The opera, Written on Skin, has a libretto by the prolific English playwright Martin Crimp. It's his second collaboration with Benjamin, and they're already planning another one. Written on Skin is both beautiful and bleak, with darkly translucent orchestration that includes mandolin, viola da gamba, and an eerie glass harmonica.
Since the Festival at Aix was the initial commissioner, the one stipulation was that the opera had to have something to do with that region of France. So Crimp's libretto is based on a 13th-century Provençal tale about a wealthy and powerful landowner — Crimp calls him the Protector — who takes in a young artist to paint a book on vellum or parchment (on skin) that glorifies all the owner's possessions, including his young wife. When the Protector discovers that the artist is sleeping with his wife (another kind of writing on skin), he murders the artist and feeds his heart to the wife. In the opera, the wife sings ecstatically that nothing can ever take away the sweet/salty taste of her lover's heart. Then, before her husband can kill her, she leaps to her death from a balcony. In the concert version I heard this summer at Tanglewood's Festival of Contemporary Music, the young professionals that Benjamin himself conducted made it hair-raising.

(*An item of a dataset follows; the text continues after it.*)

24.06], [6.54, 3.68, 24.8], [4.01, 8.9, 25.07], [1.29, 1.55, 24.8], [9.25, 6.86, 25.07], [6.85, 9.38, 24.98], [8.9, 1.16, 24.94], [3.65, 4.08, 24.93], [1.59, 6.38, 24.98], [1.16, 9.2, 25.28], [6.4, 6.54, 25.27], [4.16, 1.23, 25.29], [9.4, 4.02, 25.32], [2.64, 2.56, 26.36], [2.54, 7.75, 26.43], [7.78, 7.99, 26.42], [7.87, 2.69, 26.37], [0.13, 5.58, 26.39], [5.37, 10.19, 26.37], [5.24, 4.94, 26.36], [10.5, 0.3, 26.36], [3.96, 6.41, 27.29], [9.22, 9.31, 27.3], [1.21, 3.96, 27.39], [6.41, 1.29, 27.46], [6.8, 4.11, 27.7], [1.55, 1.17, 27.71], [9.24, 1.65, 27.75], [1.27, 6.73, 27.83], [4.01, 3.57, 27.76], [6.49, 9.02, 27.83], [7.96, 10.46, 28.68], [2.71, 5.24, 28.69], [5.66, 2.74, 28.93], [0.33, 2.54, 28.87], [1.14, 4.28, 30.21], [7.25, 1.62, 30.19], [2.01, 1.82, 49.23], [0.84, 9.69, 49.24], [1.96, 8.56, 48.23], [0.89, 0.68, 48.23], [0.79, 2.51, 47.17], [2.06, 10.38, 47.17], [4.64, 0.49, 46.96], [3.46, 8.36, 46.96], [4.71, 2.09, 45.87], [3.38, 9.97, 45.87], [3.43, 1.16, 44.85], [4.67, 9.04, 44.86], [2.06, 9.63, 44.5], [0.79, 1.76, 44.49], [2.15, 0.8, 43.48], [0.69, 8.67, 43.48], [0.82, 10.34, 42.45], [2.03, 7.72, 42.46], [4.65, 8.37, 42.1], [3.43, 0.49, 42.09], [4.78, 10.03, 41.07], [3.32, 2.16, 41.07], [3.45, 9.08, 40.04], [4.66, 1.21, 40.05], [2.02, 1.86, 39.69], [0.81, 9.72, 39.68], [2.15, 8.77, 38.66], [0.69, 0.9, 38.66], [0.82, 7.82, 37.64], [2.03, 10.45, 37.64], [4.65, 0.59, 37.28], [3.43, 8.46, 37.27], [4.78, 2.26, 36.25], [3.32, 10.14, 36.25], [3.37, 1.33, 35.26], [4.69, 9.18, 35.22], [2.05, 9.78, 34.86], [0.74, 1.88, 34.81], [2.06, 0.99, 33.9], [0.77, 8.81, 33.88], [0.91, 10.4, 32.75], [1.95, 7.78, 32.76], [4.69, 8.44, 32.52], [3.54, 0.67, 32.67], [4.59, 10.27, 31.55], [3.49, 2.42, 31.63], [3.38, 9.2, 30.57], [4.49, 1.25, 30.44], [2.01, 7.07, 49.23], [0.84, 4.44, 49.24], [1.96, 3.31, 48.23], [0.89, 5.93, 48.23], [0.79, 7.76, 47.17], [2.06, 5.13, 47.17], [4.64, 5.74, 46.96], [3.46, 3.11, 46.96], [4.71, 7.34, 45.87], [3.38, 4.72, 45.87], [3.43, 6.41, 44.85], [4.67, 3.79, 44.86], [2.06, 4.38, 44.5], [0.79, 7.01, 44.49], [2.15, 6.05, 43.48], [0.69, 3.42, 43.48], [0.82, 5.09, 42.45], [2.03, 2.47, 42.46], [4.65, 3.12, 42.1], [3.43, 5.74, 42.09], [4.78, 4.78, 41.07], [3.32, 7.41, 41.07], [3.45, 3.83, 40.04], [4.66, 6.46, 40.05], [2.02, 7.11, 39.69], [0.81, 4.47, 39.68], [2.15, 3.52, 38.66], [0.69, 6.15, 38.66], [0.82, 2.57, 37.64], [2.03, 5.2, 37.64], [4.65, 5.84, 37.28], [3.43, 3.21, 37.27], [4.78, 7.51, 36.25], [3.32, 4.89, 36.25], [3.37, 6.57, 35.32], [4.75, 3.95, 35.3], [2.06, 4.47, 34.87], [0.81, 7.15, 34.9], [2.07, 6.11, 33.94], [0.56, 3.59, 33.72], [0.86, 5.21, 32.79], [1.91, 2.52, 32.64], [4.51, 3.31, 32.76], [3.55, 5.89, 32.8], [4.62, 5.09, 31.67], [3.37, 7.7, 31.56], [3.99, 3.8, 30.42], [4.07, 6.39, 30.41], [7.26, 1.82, 49.23], [6.09, 9.69, 49.24], [7.2, 8.56, 48.23], [6.14, 0.68, 48.23], [6.04, 2.51, 47.17], [7.31, 10.38, 47.17], [9.89, 0.49, 46.96], [8.71, 8.36, 46.96], [9.96, 2.09, 45.87], [8.63, 9.97, 45.87], [8.68, 1.16, 44.85], [9.92, 9.04, 44.86], [7.31, 9.63, 44.5], [6.04, 1.76, 44.49], [7.4, 0.8, 43.48], [5.94, 8.67, 43.48], [6.07, 10.34, 42.45], [7.28, 7.72, 42.46], [9.9, 8.37, 42.1], [8.68, 0.49, 42.09], [10.03, 10.03, 41.07], [8.57, 2.16, 41.07], [8.7, 9.08, 40.04], [9.91, 1.21, 40.05], [7.27, 1.86, 39.69], [6.06, 9.72, 39.68], [7.4, 8.77, 38.66], [5.94, 0.9, 38.66], [6.07, 7.82, 37.64], [7.28, 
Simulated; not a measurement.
{"material": "amorphous InGaZnO₄", "defect": "Re in place of In", "method": "These results are calculated by density functional theory, in the hybrid HSE06 unless a key names another functional. The film is modelled by 6 periodic cells, with no surface, which were chosen from 8 for a low energy and a wide gap. First the learned potential PET-MAD-S 1.6 quenched them from the melt at about 60 K/ps, with springs to keep hot anions from pairing. r²SCAN then aged each by keeping whichever of over 100 local disturbances lowered it, and r²SCAN+rVV10 relaxed it to zero stress. Plain r²SCAN then relaxed its atoms once more. Each site is a random In atom of a cell. The film only relaxes about the defect, and isn't melted or annealed with it, so an impurity that was there during growth may be bonded otherwise. Our plane-wave PAW DFT code relaxed each charge at fixed volume and spin, first in r²SCAN (500 eV) from distorted starts and from the neighbouring charges' structures, and then in HSE06 (450 eV) from the best of those, at the k-point (¼, ¼, ¼), with Γ too for the band edges. Spin–orbit coupling and zero-point motion are left out. Charged cells have Kumagai and Oba's correction, and vertical levels that of Gake et al., both in our own code, with the film's dielectric constants from perturbation theory in r²SCAN, at Γ in one to three of its cells.", "known_error": "In our tests, mostly on vacancies, H and main-group guests in oxides and nitrides, a site's thermodynamic level in HSE06 moved by 0.05 eV in VASP at the same structures (root mean square), by 0.2 in a cell four times as large, and by 0.2 with 60% more starts, which moved a mean of six sites by 0.1. Most hardly moved, and a few by 1 eV or more. Those starts moved HSE06's vertical levels by 0.4 eV, and formation energies in both HSE06 and r²SCAN by 0.2, apart from two sites in Si₃N₄. Where we compared them, HSE06's gaps of such cells lay from about 1.5 eV under measured ones (SiO₂ and AlN) to about 1 over (Nb₂O₅), so whether a level near an edge is in a real film's gap isn't settled.", "check_against_measurements": "In HSE06, eleven vertical levels in amorphous oxides were 0.9 eV from measured absorption, photoemission and detrapping energies (root mean square), which misses our bar of 0.6, though an absorption also has the attraction that these leave out. The error in a change was 1.2 eV, against 2.1 for predicting none. HSE06's thermodynamic levels in two silicate glasses failed against redox potentials in melts: under 80% of pairs were in order, and changes were worse than predicting none. A melt compensates each charge and these cells don't, and the errors follow the defect's charge, by about 1 eV for each unit.", "definitions": "A level is the Fermi level at which two relaxed charges are equal in energy, whatever barrier lies between them. A vertical level keeps the atoms of its first charge, and has no attraction between electron and hole. Each method's edges are its own highest filled and lowest empty levels of the same cell with nothing added. They can be tail states, and they and the film's own traps can lie on the miscoordinated atoms that a fast quench leaves. U is the level at which a charge gains an electron less that at which it loses one. It is given only at sites where every carrier is on or beside the defect, and the spin on the Re changes in both steps with no bond between anions made or broken, so its mean needn't be the difference of the mean levels. A carrier counts as spread if under about half of it lies in a sphere of 15 atoms' volume. So small a cell can't hold a shallow, hydrogen-like state. A state with no unpaired electron is spin-restricted. Each method has its own state of each charge, which is the lowest that it found, except that one with a spread carrier has to be 0.7 eV lower to count, and one with a carrier trapped elsewhere 0.5 eV. Charges that weren't tried can be lower, as the film itself can trap further carriers. A bond is any contact within 0.45 Å of the covalent radii's sum that no third atom bridges at over 80°. Formation energies have the Fermi level at the method's own valence edge, and exchange atoms with hcp Re and tetragonal In. They leave out what the glass itself gained, where undoing the defect shows a gain. If the Re held all the change, its formal valence would be the charge plus 3.", "charges_tried": ["+3", "+2", "+1", "0", "−1"], "charges_left_out_as_too_large_for_the_cell": ["+4"], "sites": 6, "levels": [{"charges": "+3/+2", "above_valence_edge_in_hse06_ev": {"mean": 1.76, "standard_deviation": 0.23, "sites": 6}, "below_conduction_edge_in_hse06_ev": {"mean": 0.93, "standard_deviation": 0.22, "sites": 6}, "above_valence_edge_by_site_in_hse06_ev": [1.48, 1.57, 2.03, 1.83, 1.66, 2.01], "above_valence_edge_in_r2scan_ev": {"mean": 1.05, "standard_deviation": 0.26, "sites": 6}}, {"charges": "+2/+1", "above_valence_edge_in_hse06_ev": {"mean": 2.59, "standard_deviation": 0.48, "sites": 6}, "below_conduction_edge_in_hse06_ev": {"mean": 0.1, "standard_deviation": 0.48, "sites": 6}, "above_valence_edge_by_site_in_hse06_ev": [2.19, 2.5, 2.46, 2.32, 2.56, 3.52], "above_valence_edge_in_r2scan_ev": {"mean": 1.77, "standard_deviation": 0.4, "sites": 6}, "notes_on_hse06": ["At 2 of the 6 sites it lies above the conduction edge, so charge +1 is at best metastable."]}, {"charges": "+1/0", "above_valence_edge_in_hse06_ev": {"mean": 3.14, "standard_deviation": 0.34, "sites": 3}, "below_conduction_edge_in_hse06_ev": {"mean": -0.39, "standard_deviation": 0.35, "sites": 3}, "above_valence_edge_by_site_in_hse06_ev": [3.35, null, 3.31, null, null, 2.75], "above_valence_edge_in_r2scan_ev": {"mean": 2.19, "standard_deviation": 0.26, "sites": 2}, "notes_on_hse06": ["At 3 of the 6 sites there is no value, as a carrier is spread over the cell at charge 0.", "At 2 of the 6 sites it lies above the conduction edge, so charge 0 is at best metastable.", "At 1 of the 6 sites neither charge is the lowest anywhere in the gap."]}, {"charges": "0/−1", "above_valence_edge_in_hse06_ev": {"mean": 2.91, "sites": 1}, "below_conduction_edge_in_hse06_ev": {"mean": -0.21, "sites": 1}, "above_valence_edge_by_site_in_hse06_ev": [null, null, 2.91, null, null, null], "above_valence_edge_in_r2scan_ev": {"mean": 2.02, "sites": 1}, "notes_on_hse06": ["At 3 of the 6 sites there is no value, as a carrier is spread over the cell at charge 0 and −1.", "At 2 of the 6 sites there is no value, as a carrier is spread over the cell at charge −1.", "At 1 of the 6 sites it lies above the conduction edge, so charge −1 is at best metastable."]}, {"charges": "+2/0", "above_valence_edge_in_hse06_ev": {"mean": 2.93, "standard_deviation": 0.19, "sites": 3}, "below_conduction_edge_in_hse06_ev": {"mean": -0.18, "standard_deviation": 0.18, "sites": 3}, "above_valence_edge_by_site_in_hse06_ev": [2.77, null, 2.88, null, null, 3.14], "above_valence_edge_in_r2scan_ev": {"mean": 2.16, "standard_deviation": 0.16, "sites": 2}, "notes_on_hse06": ["At 3 of the 6 sites there is no value, as a carrier is spread over the cell at charge 0.", "At 2 of the 6 sites it lies above the conduction edge, so charge 0 is at best metastable."]}, {"charges": "+1/−1", "above_valence_edge_in_hse06_ev": {"mean": 3.11, "sites": 1}, "below_conduction_edge_in_hse06_ev": {"mean": -0.41, "sites": 1}, "above_valence_edge_by_site_in_hse06_ev": [null, null, 3.11, null, null, null], "above_valence_edge_in_r2scan_ev": {"mean": 2.2, "sites": 1}, "notes_on_hse06": ["At 5 of the 6 sites there is no value, as a carrier is spread over the cell at charge −1.", "At 1 of the 6 sites it lies above the conduction edge, so charge −1 is at best metastable."]}], "vertical_levels": [{"from_charge": "+3", "to_charge": "+2", "above_valence_edge_in_hse06_ev": {"mean": 2.75, "standard_deviation": 0.17, "sites": 4}, "below_conduction_edge_in_hse06_ev": {"mean": -0.02, "standard_deviation": 0.16, "sites": 4}, "above_valence_edge_by_site_in_hse06_ev": [2.55, 2.67, null, 2.87, null, 2.92], "notes_on_hse06": ["At 3 of the 6 sites it lies within the conduction band.", "At 2 of the 6 sites there is no value, as a carrier lay away from the defect, the orbital nearest the gap wasn't the defect's, the changed state wasn't found on it, or a calculation failed. The mean leaves such sites out."]}, {"from_charge": "+2", "to_charge": "+3", "above_valence_edge_in_hse06_ev": {"mean": 0.58, "standard_deviation": 0.31, "sites": 6}, "below_conduction_edge_in_hse06_ev": {"mean": 2.11, "standard_deviation": 0.32, "sites": 6}, "above_valence_edge_by_site_in_hse06_ev": [0.18, 0.42, 0.56, 0.56, 0.64, 1.12]}, {"from_charge": "+1", "to_charge": "+2", "above_valence_edge_in_hse06_ev": {"mean": 1.05, "standard_deviation": 0.26, "sites": 6}, "below_conduction_edge_in_hse06_ev": {"mean": 1.64, "standard_deviation": 0.31, "sites": 6}, "above_valence_edge_by_site_in_hse06_ev": [0.86, 0.95, 1.19, 1.35, 1.28, 0.7]}, {"from_charge": "0", "to_charge": "+1", "above_valence_edge_in_hse06_ev": {"mean": 1.33, "standard_deviation": 1.12, "sites": 3}, "below_conduction_edge_in_hse06_ev": {"mean": 1.42, "standard_deviation": 1.1, "sites": 3}, "above_valence_edge_by_site_in_hse06_ev": [2.62, null, 0.69, null, null, 0.67], "notes_on_hse06": ["At 3 of the 6 sites there is no value, as a carrier lay away from the defect, the orbital nearest the gap wasn't the defect's, the changed state wasn't found on it, or a calculation failed. The mean leaves such sites out."]}, {"from_charge": "−1", "to_charge": "0", "above_valence_edge_in_hse06_ev": {"mean": 1.95, "sites": 1}, "below_conduction_edge_in_hse06_ev": {"mean": 0.75, "sites": 1}, "above_valence_edge_by_site_in_hse06_ev": [null, null, 1.95, null, null, null], "notes_on_hse06": ["At 5 of the 6 sites there is no value, as a carrier lay away from the defect, the orbital nearest the gap wasn't the defect's, the changed state wasn't found on it, or a calculation failed. The mean leaves such sites out."]}], "u_by_charge_in_hse06_ev": {"+2": {"mean": 0.83, "standard_deviation": 0.39, "sites": 6}, "+1": {"mean": 0.41, "standard_deviation": 1.04, "sites": 3}, "0": {"mean": -0.4, "sites": 1}}, "states_in_hse06": [{"charge": "+3", "sites_by_where_its_carriers_lie": {"on or beside the defect": 6}, "sites_where_it_is_the_lowest_of_the_charges_tried_somewhere_in_the_gap": 6, "sites_by_unpaired_electrons": {"1": 6}, "sites_by_element_with_most_spin": {"Re": 6}, "spin_on_the_added_Re_where_the_state_has_unpaired_electrons": {"mean": 0.71, "standard_deviation": 0.02, "sites": 6}, "bonds_of_the_added_Re": {"O": {"mean_number": 5.8, "mean_length_angstrom": 1.93}}, "formation_energy_in_r2scan_ev": {"mean": -2.4, "standard_deviation": 0.62, "sites": 6}}, {"charge": "+2", "sites_by_where_its_carriers_lie": {"on or beside the defect": 6}, "sites_where_it_is_the_lowest_of_the_charges_tried_somewhere_in_the_gap": 6, "sites_by_unpaired_electrons": {"2": 5, "0": 1}, "sites_by_element_with_most_spin": {"Re": 5}, "spin_on_the_added_Re_where_the_state_has_unpaired_electrons": {"mean": 1.44, "standard_deviation": 0.01, "sites": 5}, "bonds_of_the_added_Re": {"O": {"mean_number": 5.8, "mean_length_angstrom": 1.98}}, "formation_energy_in_r2scan_ev": {"mean": -1.35, "standard_deviation": 0.49, "sites": 6}}, {"charge": "+1", "sites_by_where_its_carriers_lie": {"on or beside the defect": 6}, "sites_where_it_is_the_lowest_of_the_charges_tried_somewhere_in_the_gap": 4, "sites_by_unpaired_electrons": {"3": 6}, "sites_by_element_with_most_spin": {"Re": 6}, "spin_on_the_added_Re_where_the_state_has_unpaired_electrons": {"mean": 2.24, "standard_deviation": 0.02, "sites": 6}, "bonds_of_the_added_Re": {"O": {"mean_number": 5.7, "mean_length_angstrom": 2.03}}, "formation_energy_in_r2scan_ev": {"mean": 0.42, "standard_deviation": 0.49, "sites": 6}}, {"charge": "0", "sites_by_where_its_carriers_lie": {"on or beside the defect": 3, "some spread over the cell": 3}, "sites_where_it_is_the_lowest_of_the_charges_tried_somewhere_in_the_gap": 0, "sites_by_unpaired_electrons": {"4": 2, "2": 1}, "sites_by_element_with_most_spin": {"Re": 3}, "spin_on_the_added_Re_where_the_state_has_unpaired_electrons": {"mean": 2.66, "standard_deviation": 0.89, "sites": 3}, "bonds_of_the_added_Re": {"O": {"mean_number": 4.3, "mean_length_angstrom": 2.04}, "Zn": {"mean_number": 0.3, "mean_length_angstrom": 3.16}}, "formation_energy_in_r2scan_ev": {"mean": 3.12, "standard_deviation": 0.22, "sites": 2}}, {"charge": "−1", "sites_by_where_its_carriers_lie": {"some spread over the cell": 5, "on or beside the defect": 1}, "sites_where_it_is_the_lowest_of_the_charges_tried_somewhere_in_the_gap": 0, "sites_by_unpaired_electrons": {"3": 1}, "sites_by_element_with_most_spin": {"Re": 1}, "spin_on_the_added_Re_where_the_state_has_unpaired_electrons": {"mean": 2.49, "sites": 1}, "bonds_of_the_added_Re": {"O": {"mean_number": 4.0, "mean_length_angstrom": 2.05}, "Zn": {"mean_number": 1.0, "mean_length_angstrom": 2.77}}, "formation_energy_in_r2scan_ev": {"mean": 5.29, "sites": 1}}], "film": {"cells": 6, "atoms_in_a_cell": {"Ga": 15, "In": 15, "O": 60, "Zn": 15}, "atoms_of_all_its_cells_by_number_of_bonds_in_r2scan": {"Ga": {"4": 48, "5": 37, "6": 5}, "In": {"5": 43, "6": 47}, "O": {"2": 1, "3": 147, "4": 210, "5": 2}, "Zn": {"3": 1, "4": 60, "5": 28, "6": 1}}, "density_in_r2scan_rvv10_g_per_cm3": 6.09, "static_dielectric_constant_in_r2scan": 12.78, "electronic_dielectric_constant_in_r2scan": 4.14, "gap_in_hse06_ev": 2.69, "gap_in_r2scan_ev": 1.5, "cells_found_to_trap_one_hole_stably_with_nothing_added_in_hse06": "6 of 6", "level_of_that_hole_above_valence_edge_in_hse06_ev": {"mean": 0.62, "standard_deviation": 0.11, "sites": 6}, "cells_found_to_trap_one_electron_stably_with_nothing_added_in_hse06": "0 of 6"}, "run_times": ["a batch of r²SCAN relaxations in our DFT code, 124 runs (105 atoms): 16 to 1,152 s each on 16 vCPUs (AMD EPYC, Intel Xeon).", "a batch of r²SCAN single points in our DFT code, 6 runs (105 atoms): 10 to 14 s each on 16 vCPUs (AMD EPYC).", "a batch of HSE06 relaxations in our DFT code, 42 runs (105 atoms): 79 to 2,459 s each on 16 vCPUs (AMD EPYC).", "a batch of HSE06 single points in our DFT code, 12 runs (105 atoms): 35 to 1,304 s each on 16 vCPUs (AMD EPYC)."]}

This opera is not the traditional collection of arias and recitatives. Like two of its great antecedents, Debussy's Pelléas et Mélisande and Berg's Wozzeck, it's really a setting of a play divided into short scenes, with some of the best music coming between the scenes. Benjamin considers opera a very artificial form, and the libretto emphasizes this artificiality by having the characters frequently refer to themselves in the third person, so that they both live their experiences and sing about them. There's also a mysterious overlapping of time. The opera takes place in both the 13th century and in our own time. Three Angels, who are both narrators and characters — one plays the young artist — sing about how our modern civilization, with its parking lots and international airports, has been built on top of the "heaped-up dead." In a nightmare, the self-absorbed Protector is having, the Angels sing: "What kind of man will not see?"
Such a grim subject is not unheard of in opera. Bodies pile up in many of the most popular of them; Puccini's Tosca also jumps to her death. But in few operas does all the mayhem express what underlies Written on Skin: a profound awareness of human cruelty and its inextricable connection to passion and art. That tension fills every bar of Benjamin's brutal and ravishing score.